List the subjects that, according to the commentary on Sri Lankan and Indian politics below, were excepted from the autonomy that Article 370 had given the state of Jammu and Kashmir.

## EXERCISE TEXT
_ _ _ _ _

Today is the day for the big Rajapaksa announcement. Let us wait to hear the full and formal announcement without rushing to rain on the long-awaited family parade. At least the Rajapaksas are ready to make a new announcement, even if it is going to be an old story. Unlike the UNP folks. Ranil Wickremesinghe and Sajith Premadasa have apparently announced to each other that each wants to be the Party’s presidential candidate. Their respective cheerleaders are left in a political pickle jar. The much-heralded Democratic National Front (DNF, an affront to honest politics) to harness the UNP elephant and minority mice is still unborn. Ranil’s alliance partners have told him to call them after his Working Committee picks the mahout for their next elephant ride. 

For Prime Minister Wickremesinghe, alliance politics is avant-garde politics, Sri Lanka style. And his too-clever-by-half constitution for the DNF has fared no better than the new constitution for the country that he handsomely disowned after getting others to produce with much effort. The Rajapksas carry their own alliance burdens, but made up of miniscule groups from the island’s majority. The Rajapaksas have deliberately cultivated mutual aversions with minority parties. What more can one intelligibly write on the gyrations of party politics and alliance machinations in presidential Sri Lanka?

One State cut into two Union Territories

So, this is as good a time as any to lift one’s gaze towards South Asia’s main elephant, Modi’s India. In two unrelated internal strikes last week, the Modi government and the Reserve Bank of India independently sent flutters across regional and global political and business circles. On Monday (August 5), the Modi government rescinded Article 370 of the Indian Constitution that had given the contested state of Jammu and Kashmir (asymmetric) autonomy on almost all matters except the subjects of defence, foreign affairs and communications. Along with the revocation of Article 370, Parliament passed the Jammu and Kashmir Reorganization Bill to divide the State of Jammu and Kashmir into two Union Territories: Jammu and Kashmir which will have its own legislature, and Ladakh which will be under direct Union control. 

Even though much of this autonomy had become compromised over seven decades after independence, and even though the revocation of Article 370 has been a long standing BJP position and was included in its manifesto in this year’s general election, the actual revocation on Monday, after placing Jammu & Kashmir under an emergency clampdown, came as a shock both internally and to the world outside. At the same time, the revocation is also proving to be quite popular among many sections of the Indian society, even as it has drawn strong condemnation from the government’s usual critics. 

Economic Glooms

Two days later, India joined New Zealand and Thailand to cut interest rates amidst growing global concern that the next economic downturn is around the corner. With Trump not letting up on his trade spat with China and plunging bond yields, the trio of central banks in the Asia-Pacific region joining 20 others who have already cut rates this year is being seen as confirmation of warning signs that the global economy is poised for a slow down or contraction after the last recession in 2008.

_ _ _ _ _

## INFORMATION SHOWN

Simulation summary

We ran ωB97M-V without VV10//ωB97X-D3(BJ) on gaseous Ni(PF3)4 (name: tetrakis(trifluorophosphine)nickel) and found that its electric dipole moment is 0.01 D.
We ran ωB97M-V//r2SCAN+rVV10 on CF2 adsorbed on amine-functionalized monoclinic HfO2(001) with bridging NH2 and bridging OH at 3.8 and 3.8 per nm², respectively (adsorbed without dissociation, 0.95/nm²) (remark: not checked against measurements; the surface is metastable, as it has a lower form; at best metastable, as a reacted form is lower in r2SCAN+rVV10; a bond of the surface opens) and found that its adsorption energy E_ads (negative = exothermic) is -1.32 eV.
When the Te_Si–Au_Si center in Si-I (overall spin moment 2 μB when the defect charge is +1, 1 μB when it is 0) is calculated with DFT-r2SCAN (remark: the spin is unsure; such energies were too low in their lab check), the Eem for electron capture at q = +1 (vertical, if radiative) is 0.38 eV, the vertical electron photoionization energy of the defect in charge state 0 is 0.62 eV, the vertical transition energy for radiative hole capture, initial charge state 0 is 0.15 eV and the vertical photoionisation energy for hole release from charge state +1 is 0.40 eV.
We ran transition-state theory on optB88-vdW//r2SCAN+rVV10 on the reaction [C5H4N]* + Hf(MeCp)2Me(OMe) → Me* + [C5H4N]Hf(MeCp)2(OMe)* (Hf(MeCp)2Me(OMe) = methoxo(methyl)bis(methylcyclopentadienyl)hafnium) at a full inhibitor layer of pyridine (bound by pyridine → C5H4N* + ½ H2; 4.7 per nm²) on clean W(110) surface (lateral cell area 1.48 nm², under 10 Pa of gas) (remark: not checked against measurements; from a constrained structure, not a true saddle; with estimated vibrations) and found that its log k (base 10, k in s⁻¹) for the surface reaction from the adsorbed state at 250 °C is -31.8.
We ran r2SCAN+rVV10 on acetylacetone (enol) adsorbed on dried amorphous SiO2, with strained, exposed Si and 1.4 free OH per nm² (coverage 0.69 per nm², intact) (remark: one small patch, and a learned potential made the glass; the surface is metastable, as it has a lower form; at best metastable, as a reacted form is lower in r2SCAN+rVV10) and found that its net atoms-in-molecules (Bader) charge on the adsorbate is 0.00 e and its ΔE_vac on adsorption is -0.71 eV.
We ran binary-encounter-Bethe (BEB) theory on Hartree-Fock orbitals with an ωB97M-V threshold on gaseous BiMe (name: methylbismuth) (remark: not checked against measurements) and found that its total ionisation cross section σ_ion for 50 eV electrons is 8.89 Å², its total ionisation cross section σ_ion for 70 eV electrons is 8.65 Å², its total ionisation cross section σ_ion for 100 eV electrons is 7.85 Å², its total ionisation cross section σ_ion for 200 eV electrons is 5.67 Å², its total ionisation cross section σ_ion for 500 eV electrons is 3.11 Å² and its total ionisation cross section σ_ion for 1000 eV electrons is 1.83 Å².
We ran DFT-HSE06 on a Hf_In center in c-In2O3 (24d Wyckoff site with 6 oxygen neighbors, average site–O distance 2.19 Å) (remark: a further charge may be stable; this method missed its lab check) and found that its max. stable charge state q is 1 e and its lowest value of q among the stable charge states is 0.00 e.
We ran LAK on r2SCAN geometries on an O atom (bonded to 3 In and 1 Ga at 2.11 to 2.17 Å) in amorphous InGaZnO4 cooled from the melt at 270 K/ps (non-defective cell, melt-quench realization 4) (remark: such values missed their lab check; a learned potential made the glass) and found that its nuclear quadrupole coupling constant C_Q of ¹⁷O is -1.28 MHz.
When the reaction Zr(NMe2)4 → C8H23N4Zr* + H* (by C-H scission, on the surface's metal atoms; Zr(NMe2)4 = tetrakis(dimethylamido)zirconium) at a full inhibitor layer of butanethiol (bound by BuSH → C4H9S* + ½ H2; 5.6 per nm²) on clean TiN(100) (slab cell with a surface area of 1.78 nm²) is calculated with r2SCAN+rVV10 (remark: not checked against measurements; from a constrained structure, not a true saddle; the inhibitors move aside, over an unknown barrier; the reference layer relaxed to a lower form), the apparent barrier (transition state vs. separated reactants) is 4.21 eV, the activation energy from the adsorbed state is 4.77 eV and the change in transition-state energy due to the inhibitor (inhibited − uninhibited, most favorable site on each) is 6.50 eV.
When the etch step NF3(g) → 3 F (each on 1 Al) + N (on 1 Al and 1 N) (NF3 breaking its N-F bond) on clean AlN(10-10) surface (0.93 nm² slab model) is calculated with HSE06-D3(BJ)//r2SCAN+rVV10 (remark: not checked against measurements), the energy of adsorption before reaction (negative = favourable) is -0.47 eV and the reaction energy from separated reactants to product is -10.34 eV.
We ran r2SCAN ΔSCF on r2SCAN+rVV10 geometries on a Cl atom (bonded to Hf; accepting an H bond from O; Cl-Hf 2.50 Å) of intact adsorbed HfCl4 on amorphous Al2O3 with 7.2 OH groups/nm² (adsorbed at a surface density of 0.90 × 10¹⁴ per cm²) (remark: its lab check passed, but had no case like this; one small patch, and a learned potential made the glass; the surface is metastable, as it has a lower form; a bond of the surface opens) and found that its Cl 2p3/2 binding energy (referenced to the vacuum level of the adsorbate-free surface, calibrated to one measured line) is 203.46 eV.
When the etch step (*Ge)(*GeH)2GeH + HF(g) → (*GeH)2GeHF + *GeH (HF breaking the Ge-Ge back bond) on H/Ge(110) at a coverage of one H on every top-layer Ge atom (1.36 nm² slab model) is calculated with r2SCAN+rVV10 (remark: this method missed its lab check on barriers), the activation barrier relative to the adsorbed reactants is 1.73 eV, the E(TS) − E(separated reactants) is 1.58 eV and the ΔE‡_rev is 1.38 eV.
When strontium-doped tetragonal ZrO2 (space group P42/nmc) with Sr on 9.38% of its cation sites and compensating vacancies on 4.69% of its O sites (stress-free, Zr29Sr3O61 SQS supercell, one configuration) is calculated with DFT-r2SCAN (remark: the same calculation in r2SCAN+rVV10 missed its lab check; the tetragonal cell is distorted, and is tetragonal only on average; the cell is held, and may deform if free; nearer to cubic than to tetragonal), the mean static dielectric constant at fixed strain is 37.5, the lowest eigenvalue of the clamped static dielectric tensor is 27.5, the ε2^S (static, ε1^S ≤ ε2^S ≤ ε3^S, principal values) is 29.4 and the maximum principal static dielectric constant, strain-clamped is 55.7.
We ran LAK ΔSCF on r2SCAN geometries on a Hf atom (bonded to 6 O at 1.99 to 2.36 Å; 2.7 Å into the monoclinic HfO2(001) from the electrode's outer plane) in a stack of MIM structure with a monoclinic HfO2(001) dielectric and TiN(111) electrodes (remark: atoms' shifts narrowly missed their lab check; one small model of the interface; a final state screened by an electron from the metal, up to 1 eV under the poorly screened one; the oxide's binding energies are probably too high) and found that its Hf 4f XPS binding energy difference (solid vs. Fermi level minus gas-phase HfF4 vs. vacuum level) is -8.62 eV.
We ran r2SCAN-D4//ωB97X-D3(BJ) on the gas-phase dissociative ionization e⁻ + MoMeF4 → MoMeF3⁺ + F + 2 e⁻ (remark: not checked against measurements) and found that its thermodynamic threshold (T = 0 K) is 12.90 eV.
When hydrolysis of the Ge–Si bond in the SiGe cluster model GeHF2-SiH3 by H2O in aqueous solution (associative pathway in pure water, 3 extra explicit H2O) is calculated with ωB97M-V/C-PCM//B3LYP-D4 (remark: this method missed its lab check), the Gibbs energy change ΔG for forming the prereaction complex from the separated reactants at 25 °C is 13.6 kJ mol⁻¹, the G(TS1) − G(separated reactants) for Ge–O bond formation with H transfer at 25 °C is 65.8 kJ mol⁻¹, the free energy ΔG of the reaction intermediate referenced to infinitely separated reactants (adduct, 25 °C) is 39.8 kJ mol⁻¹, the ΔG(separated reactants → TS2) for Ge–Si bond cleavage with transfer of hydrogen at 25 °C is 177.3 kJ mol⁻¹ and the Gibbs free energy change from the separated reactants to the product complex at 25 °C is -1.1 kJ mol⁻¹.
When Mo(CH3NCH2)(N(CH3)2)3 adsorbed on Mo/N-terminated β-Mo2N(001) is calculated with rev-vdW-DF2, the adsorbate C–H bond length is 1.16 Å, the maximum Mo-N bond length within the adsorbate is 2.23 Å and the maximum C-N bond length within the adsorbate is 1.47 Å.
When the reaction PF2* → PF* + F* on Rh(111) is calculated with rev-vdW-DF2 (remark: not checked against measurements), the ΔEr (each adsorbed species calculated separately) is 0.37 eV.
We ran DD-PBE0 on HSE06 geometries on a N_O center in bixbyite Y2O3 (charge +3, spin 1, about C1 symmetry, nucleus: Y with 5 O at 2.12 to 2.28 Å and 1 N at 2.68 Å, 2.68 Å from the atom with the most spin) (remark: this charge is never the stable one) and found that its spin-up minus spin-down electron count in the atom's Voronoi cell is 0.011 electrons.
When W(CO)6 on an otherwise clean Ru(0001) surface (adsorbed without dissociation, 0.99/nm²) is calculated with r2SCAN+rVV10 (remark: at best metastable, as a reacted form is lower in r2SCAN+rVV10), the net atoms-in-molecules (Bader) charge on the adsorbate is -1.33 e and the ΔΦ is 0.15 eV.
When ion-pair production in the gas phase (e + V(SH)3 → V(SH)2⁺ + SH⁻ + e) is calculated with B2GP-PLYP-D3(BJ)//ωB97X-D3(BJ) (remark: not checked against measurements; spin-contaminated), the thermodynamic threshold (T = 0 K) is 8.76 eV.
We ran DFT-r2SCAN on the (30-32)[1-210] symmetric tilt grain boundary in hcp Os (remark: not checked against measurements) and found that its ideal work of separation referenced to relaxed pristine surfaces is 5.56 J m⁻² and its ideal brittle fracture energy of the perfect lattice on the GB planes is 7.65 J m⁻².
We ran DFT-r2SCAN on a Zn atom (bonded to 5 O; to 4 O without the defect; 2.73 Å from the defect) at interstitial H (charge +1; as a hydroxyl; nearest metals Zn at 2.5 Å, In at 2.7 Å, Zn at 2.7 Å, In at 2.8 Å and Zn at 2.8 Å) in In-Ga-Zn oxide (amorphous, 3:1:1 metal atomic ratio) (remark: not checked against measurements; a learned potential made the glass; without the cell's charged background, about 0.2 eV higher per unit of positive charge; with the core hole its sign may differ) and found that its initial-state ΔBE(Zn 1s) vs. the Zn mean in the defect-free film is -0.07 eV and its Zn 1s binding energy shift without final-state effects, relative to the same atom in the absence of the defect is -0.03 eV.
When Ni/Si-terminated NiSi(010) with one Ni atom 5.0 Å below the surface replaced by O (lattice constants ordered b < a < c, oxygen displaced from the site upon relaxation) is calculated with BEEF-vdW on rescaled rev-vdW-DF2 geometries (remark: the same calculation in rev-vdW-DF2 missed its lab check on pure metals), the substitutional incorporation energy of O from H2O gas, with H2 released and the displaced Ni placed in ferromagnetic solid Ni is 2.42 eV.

_ _ _ _ _

## OUTPUT OF THE TASK
The excepted subjects were defence, foreign affairs and communications.